Nandini Balial: You seem to have an interest in East LA life and its trappings. I think that episode where we follow a couple we haven’t met before is fascinating, because we don’t know who they are. How much of that couple is something that you pulled from your own life?

Stephen Falk: I think more generally the thematic stuff. I live in LA, I’ve lived here for a long time now, and so anything LA-centric crept out of my or my writers’ direct experience or observation. But writing that couple came out of a lot of my general ambivalence about growing up and having a family and that sort of stuff. I’m not one to hit on random girls who come over to my house, but the feelings that Rob expresses near the end, that sends Gretchen into a spiral, is sentiment that I can understand but that was rendered and written purposefully to make the character [Rob] look kinda stupid and clueless. Which is generally what I do with a lot of shows — to take arguments or thoughts or observations that I have, and then just render them in stupid ways to show the folly in that kind of thinking, but also the truth in those kinds of fears at the same time.

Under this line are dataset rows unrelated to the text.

| formula | space group | system | functional | result |
|---|---|---|---|---|
| PdNiAu6 | I4/mmm | +2% biaxial strain in the (001) plane | AM05 | DOS near EF (about ±0.2 eV) 0.456 states/eV per atom |
| L10 VRh | - | at 9 GPa | rMS-RPBEl | DOS near EF (about ±0.2 eV) 1.012 states/eV per atom; avg. Fermi velocity vF 4.617 10⁵ m/s |
| MoWSb₃ | Cm | - | SCAN | DOS near EF (about ±0.2 eV) 0.392 states/eV per atom |
| BaAg2SbSi | I4mm | on the lattice of BaAg2GeSi | HSE06 hybrid DFT | DOS near EF (about ±0.2 eV) 0.229 states/eV per atom |
| Ni₃AgIn₄ | Im3̄m | +2.25% shear strain between [001] and [110] | r2SCAN+rVV10 | DOS near EF (about ±0.2 eV) 0.358 states/eV per atom; E_strain 1.256 meV/atom; τ 1.212 GPa |
| Mo₂Co | I4/mcm | -0.75% uniaxial strain along [110] | BLYP | DOS near EF (about ±0.2 eV) 1.116 states/eV per atom |
| TaZrCoSi₂ | C2/m | - | MS-PBEl | DOS near EF (about ±0.2 eV) 0.443 states/eV per atom |
| TiCo₈ | I4/mmm | - | DFT (PBEsol) | DOS near EF (about ±0.2 eV) 1.134 states/eV per atom; spin polarisation of the electronic states near the Fermi level -61.14 %; highest spin moment of any atom 1.376 Bohr magnetons |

Simulation summary

Task: estimate the DFT (LDA) result for orthorhombic HfGe3O8 (space group Cmmm).
Answer: ΔH_f -2.41 eV/atom

Q: What does DFT (LDA) give for orthorhombic Zr2P2TeSe (space group Imm2) (remark: doubtful: it includes the strain energy of another functional's geometry)?
A: The ΔH_f is -1.09 eV/atom.

Q: What does DFT-r2SCAN give for monoclinic MgBeCd4Se2Te4 (space group C2)?
A: The ΔH_f is -0.69 eV/atom.

Task: estimate the WC result for orthorhombic Zr4RhCu (space group Cmmm).
Answer: ΔH_f -0.36 eV/atom

Task: estimate the optB86b-vdW result for triclinic Mg6S2Te3Se (space group P1) (remark: doubtful: it includes the strain energy of another functional's geometry).
Answer: ΔH_f -1.15 eV/atom

Q: What does DFT-r2SCAN give for orthorhombic In3AlP3As (space group Amm2)?
A: The ΔH_f is -0.45 eV/atom.

Task: estimate the DFT-PBEsol result for tetragonal Sc2CoIn (space group P4/mmm).
Answer: ΔH_f -0.44 eV/atom

Q: What does DFT-HSE06 give for monoclinic MgZn3Hg2O6 (space group Pm)?
A: The ΔH_f is -1.23 eV/atom.

Q: What does DFT-r2SCAN give for tetragonal InGa3P2Bi2 (space group P-4m2)?
A: The ΔH_f is -0.13 eV/atom.

Task: estimate the DFT-PBEsol result for rhombohedral Ce2PdZnO6 (space group R-3).
Answer: ΔH_f -2.18 eV/atom

Task: estimate the N12 result for GaAs (gallium arsenide).
Answer: ΔH_f -0.34 eV/atom
In experiments on it, the formation enthalpy is -71 kJ/mol (298 K).

Q: What does PBEsol+D3(BJ) give for orthorhombic NaAuO2 (sodium aurate) (space group Cmcm)?
A: The ΔH_f is -0.74 eV/atom.

Task: estimate the vdW-DF2 result for rhombohedral TaBTe (space group R-3m) (remark: doubtful: it includes the strain energy of another functional's geometry).
Answer: ΔH_f -0.15 eV/atom

Q: What does PBEsol+D3(BJ) give for tetragonal LiAlS2 (lithium aluminum disulfide) (space group P-4m2)?
A: The ΔH_f is -1.34 eV/atom.

Q: What does GAM give for rhombohedral RbLi2AsBr6 (space group R-3) (remark: doubtful: it includes the strain energy of another functional's geometry)?
A: The ΔH_f is -1.14 eV/atom.

Q: What does PET-MAD-S 1.6 (machine-learned potential) give for Hf2WB2 (space group P4/mbm)?
A: The ΔH_f is -0.66 eV/atom.

Task: estimate the optPBE-vdW result for monoclinic ZnPb2SnTe4 (space group P2/m).
Answer: ΔH_f -0.31 eV/atom

Q: What does DFT-PBEsol give for hexagonal Ge3Si (space group P-6m2)?
A: The ΔH_f is 0.02 eV/atom.

Task: estimate the DFT-HSE06 result for tetragonal TaNbZn (space group P4/nmm).
Answer: ΔH_f 0.13 eV/atom

Q: What does revTPSS give for cubic NaCdIrH6 (space group F-43m)?
A: The ΔH_f is -0.10 eV/atom.

Q: What does DFT-r2SCAN give for rhombohedral In5AlAs6 (space group R3)?
A: The ΔH_f is -0.42 eV/atom.

Task: estimate the PET-OMAD-S (machine-learned potential) result for orthorhombic TiCuGaAl (space group Pmmm).
Answer: ΔH_f -0.41 eV/atom

Task: estimate the DFT-PBEsol result for Ti6Ru2Zn3Cd (space group I4mm).
Answer: ΔH_f -0.33 eV/atom

Q: What does SevenNet-0 (machine-learned potential) give for HfTiFe4 (space group F-43m)?
A: The ΔH_f is -0.39 eV/atom.

Q: What does DFT-PBEsol give for tetragonal ScTiAg4Al2 (space group P4/mmm)?
A: The ΔH_f is -0.26 eV/atom.

Q: What does DFT-HSE06 give for trigonal Ba3SrTaNbSe9 (space group P3m1)?
A: The ΔH_f is -1.49 eV/atom.

Q: What does DFT-PBEsol give for LaAgSb (space group P-6m2)?
A: The ΔH_f is -0.75 eV/atom.

Task: estimate the DFT-HSE06 result for tetragonal Mg6LaZr (space group P4/mmm) (remark: doubtful: it includes the strain energy of another functional's geometry).
Answer: ΔH_f -0.01 eV/atom

Q: What does DFT-HSE06 give for tetragonal ReInAl2 (space group I4/mmm)?
A: The ΔH_f is 0.12 eV/atom.

Q: What does OFR2 give for tetragonal Ta2NbIn (space group P4/mmm)?
A: The ΔH_f is 0.00 eV/atom.

Task: estimate the r2SCAN+rVV10 result for hexagonal Ti3Co2Ni3 (space group P-62m).
Answer: ΔH_f -0.26 eV/atom

Task: estimate the DFT-HSE06 result for half-Heusler HfPtGe (space group F-43m).
Answer: ΔH_f -1.15 eV/atom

Q: What does DFT (PBEsol) give for CrFe3O6 (space group R3, #146) ((0001) biaxial strain, ε = +1%)?
A: The total magnetic moment per atom is 0.2 μB/atom.

Q: What does revTPSS give for Ba2FeO6Ta (space group P4/mmm, #123) (remark: not the ground state)?
A: The total magnetic moment per atom is 0.4 μB/atom.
GGA-PBE gives α-Sn (Fd-3m) (-1% biaxial strain in the (001) plane) an electronic DOS in a window of about ±0.2 eV centered on the Fermi energy of 0.060 states/eV per atom.
LAK gives PtRuZrSi2 (#119) (at the lattice parameters of ZrRuNiSi2) an electronic DOS in a window of about ±0.2 eV centered on the Fermi energy of 0.317 states/eV per atom.
SCAN predicts that rock salt ZrC (under 16 GPa) has an electronic DOS in a window of about ±0.2 eV centered on the Fermi energy of 0.130 states/eV per atom.
PW91 predicts that MoSb (#187) has an electronic DOS in a window of about ±0.2 eV centered on the Fermi energy of 0.471 states/eV per atom and a mean carrier speed at the Fermi energy of 5.342 10⁵ m/s.
GGA-PBE gives AuCu3-type In3Y (#221) an electronic DOS in a window of about ±0.2 eV centered on the Fermi energy of 0.450 states/eV per atom and a mean carrier speed at the Fermi energy of 7.370 10⁵ m/s.
LDA predicts that HfTi2C3 (#139) (at the lattice parameters of Ti2VC3) has an electronic DOS in a window of about ±0.2 eV centered on the Fermi energy of 0.121 states/eV per atom.
optB88-vdW predicts that Li2RhGa (F-43m) (on the lattice of Li2AuGa) has an electronic DOS in a window of about ±0.2 eV centered on the Fermi energy of 0.376 states/eV per atom and a mean carrier speed at the Fermi energy of 6.923 10⁵ m/s.
r²SCAN+SOC predicts that L21 SnNi2Mg has an electronic DOS in a window of about ±0.2 eV centered on the Fermi energy of 0.478 states/eV per atom and a mean carrier speed at the Fermi energy of 6.692 10⁵ m/s.
SCAN predicts that B11 TiAu (P4/nmm) has an electronic DOS in a window of about ±0.2 eV centered on the Fermi energy of 0.504 states/eV per atom and a mean carrier speed at the Fermi energy of 4.155 10⁵ m/s.
PW91 gives VZrSi2 (#123) an electronic DOS in a window of about ±0.2 eV centered on the Fermi energy of 0.757 states/eV per atom and a mean carrier speed at the Fermi energy of 2.943 10⁵ m/s.
GGA-PBEsol predicts that TaNbC2 (P-6m2) has an electronic DOS in a window of about ±0.2 eV centered on the Fermi energy of 0.807 states/eV per atom, a mean carrier speed at the Fermi energy of 3.423 10⁵ m/s, a polycrystalline shear modulus in the Voigt-Reuss-Hill approximation of 125.3 GPa, a Hill-averaged Young's modulus of 329.8 GPa, an elastic modulus C11 of 503.0 GPa and an elastic modulus C12 of 187.5 GPa.
r²SCAN gives ZnLa (#221) (at the lattice parameters of LaCd) an electronic DOS in a window of about ±0.2 eV centered on the Fermi energy of 1.216 states/eV per atom and a mean carrier speed at the Fermi energy of 3.238 10⁵ m/s.
r²SCAN gives CaF2-type Ga2Pt an electronic DOS in a window of about ±0.2 eV centered on the Fermi energy of 0.353 states/eV per atom and a mean carrier speed at the Fermi energy of 11.31 10⁵ m/s.
SCAN gives BePd (#221) (at the lattice parameters of PdCu) an electronic DOS in a window of about ±0.2 eV centered on the Fermi energy of 0.458 states/eV per atom and a mean carrier speed at the Fermi energy of 6.182 10⁵ m/s.
GGA-PBEsol predicts that B2 GaRu (#221) has an electronic DOS in a window of about ±0.2 eV centered on the Fermi energy of 0.888 states/eV per atom, a mean carrier speed at the Fermi energy of 4.823 10⁵ m/s, a polarization-averaged intraband plasma energy of 7.540 eV and an orientationally averaged ρλ figure of merit of 5.708 10⁻¹⁶ Ω m².
GGA-PBEsol predicts that L21 InAu2Zr has an electronic DOS in a window of about ±0.2 eV centered on the Fermi energy of 0.345 states/eV per atom, a polycrystalline shear modulus in the Voigt-Reuss-Hill approximation of 31.61 GPa, a Hill-averaged Young's modulus of 88.34 GPa, an elastic modulus C11 of 156.6 GPa, an elastic modulus C12 of 136.7 GPa and an elastic modulus C44 of 65.13 GPa.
ordered Ba₂Ge₀.₅Si₀.₅S₄(110) surface in Pmc2₁, No. 26, top layer 2 S (out of Ba₂GeSiS₄), then Ba₂GeSiS₂ (out of Ba₂GeSiS₄) and 3 S
functional: r²SCAN+rVV10
occupied surface-state level above the bulk VBM: 0.81 eV
unoccupied surface-state depth (Ec − Ess): 0.14 eV
tensile surface stress τ averaged over in-plane directions: 0.2 N/m

BaUSi₂O₈(010) surface in Cmcm, No. 63, top layer O, then Ba
functional: r²SCAN
occupied surface-state level above the bulk VBM: 0.67 eV
unoccupied surface-state depth (Ec − Ess): 0.16 eV
tensile surface stress τ averaged over in-plane directions: -1.3 N/m

WO3 in Pbcn, (110) surface, ending in WO0.5 (out of WO) over 0.5 O (out of WO) and 2 O
functional: r²SCAN
occupied surface-state level above the bulk VBM: 0.21 eV
tensile surface stress τ averaged over in-plane directions: 2.6 N/m

ordered Mg₀.₂₅Hg₀.₇₅Se(101) surface in I4̄2m, No. 121, top layer a half layer of Hg, then Se and Hg
functional: r²SCAN+rVV10
occupied surface-state level above the bulk VBM: 0.39 eV
tensile surface stress τ averaged over in-plane directions: 0.1 N/m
Task: estimate the r2SCANh result for C$_4$H$_{20}$Cl$_6$Ir$_2$O$_6$ (space group #2) (biaxially strained by -1.6% in the (001) plane).
Answer: computed band gap 3.39 eV

Task: estimate the GAM result for B$_6$PAs$_3$Sb$_2$ (space group #156).
Answer: computed band gap 0.72 eV

Q: What does PBEsol give for NaBeSb (space group #129)?
A: The computed band gap is 0.58 eV.

Q: What does rVV10 give for Hf$_2$Sn$_2$S$_7$Se (space group #156)?
A: The computed band gap is 0.56 eV.

Task: estimate the LDA result for CoRu (space group #164) (in the unit cell of CoFe).
Answer: computed band gap 0.00 eV

Task: estimate the GW (G0W0@PBEsol) result for a 2D sheet of Ge$_2$Bi$_2$Se$_5$ (biaxial in-plane strain ε = +1%) (remark: doubtful: the cell may not be fully relaxed).
Answer: computed band gap 0.83 eV

Task: estimate the HSE06 result for Sr$_2$Rh$_2$GeSi (space group #99) (biaxially strained by -1% in the (001) plane).
Answer: computed band gap 0.00 eV

Q: What does r2SCAN give for TiMo$_3$SSe$_7$ (space group #6)?
A: The computed band gap is 0.00 eV.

You’ve mentioned that you wrote this for yourself. The NBC sitcom you wrote didn’t work out, and it affected you, so you sat down and wrote something you wanted to read. How has your approach as a writer changed?

I think it’s my job to be aware of excuses that writers make or that I make, or ideas that writers have about craft. And I have a great forum to cummerbund those and make fun of them. While I honor being a writer — I think it’s a great living and I’m blessed to be able to do it —people often talk about writing as this noble thing, and it just ends up sounding incredibly pretentious. At the same time, making the people in your life understand that writing is not always just actual fingers on the keyboard. There’s a lot that goes into it. And there’s a lot of gearing up. Often I’ll take an hour just preparing to write. It’s difficult for others to understand that. So again everything that I write are things that I argue with myself. I agree with Jimmy in that same episode that [breaks into exaggerated British accent] “being in a bar drinking is kind of writing.” In that case there’s certainly a kernel of truth.

I’m new to LA. I’ve only lived here for a year. I’m cynical about this city, having just moved here from New York. This might be contrary in spirit to both Jimmy and Gretchen but I felt encouraged by the show to go out. I recognized some things about certain settings, especially in “Sunday Funday,” like, “Oh, I know where that is,” or, “I’ve driven past that.” It made me want to explore LA, and make friends here. I was wondering if you were aware of that at all, that it could have that effect on people, or that it might be odd for someone to derive some kind of optimism from these characters since both are self-hating and narcissistic and self-destructive.

Yeah. I think that’s great. I share your journey of New York to Los Angeles; same hang-ups. The show is dealing a lot with one’s idea of something, of getting older, of LA being a shithole or whatever, and then the reality, and the fact that often clinging to an idea of something — specifically, the idea that New York is so much better than Los Angeles, that Los Angeles is somehow vapid — that it can end up, if you cling to those, seeming like a way to avoid really living life. It can keep you from actually growing. I think it’s always a good idea to observe yourself and see if there’s some prejudice you’re holding onto, to find if it’s so true or if it’s something that you are clinging to because it’s something you should think or what you used to think, and it’s no longer useful to you. That’s what a lot of what the show is about. And I’m glad! If you’re gonna live here, live here, be here. It’s very common but it’s ultimately immature to just walk around going, “This place sucks, New York’s better.” Because A, obviously. And B, it can only stop you from really living.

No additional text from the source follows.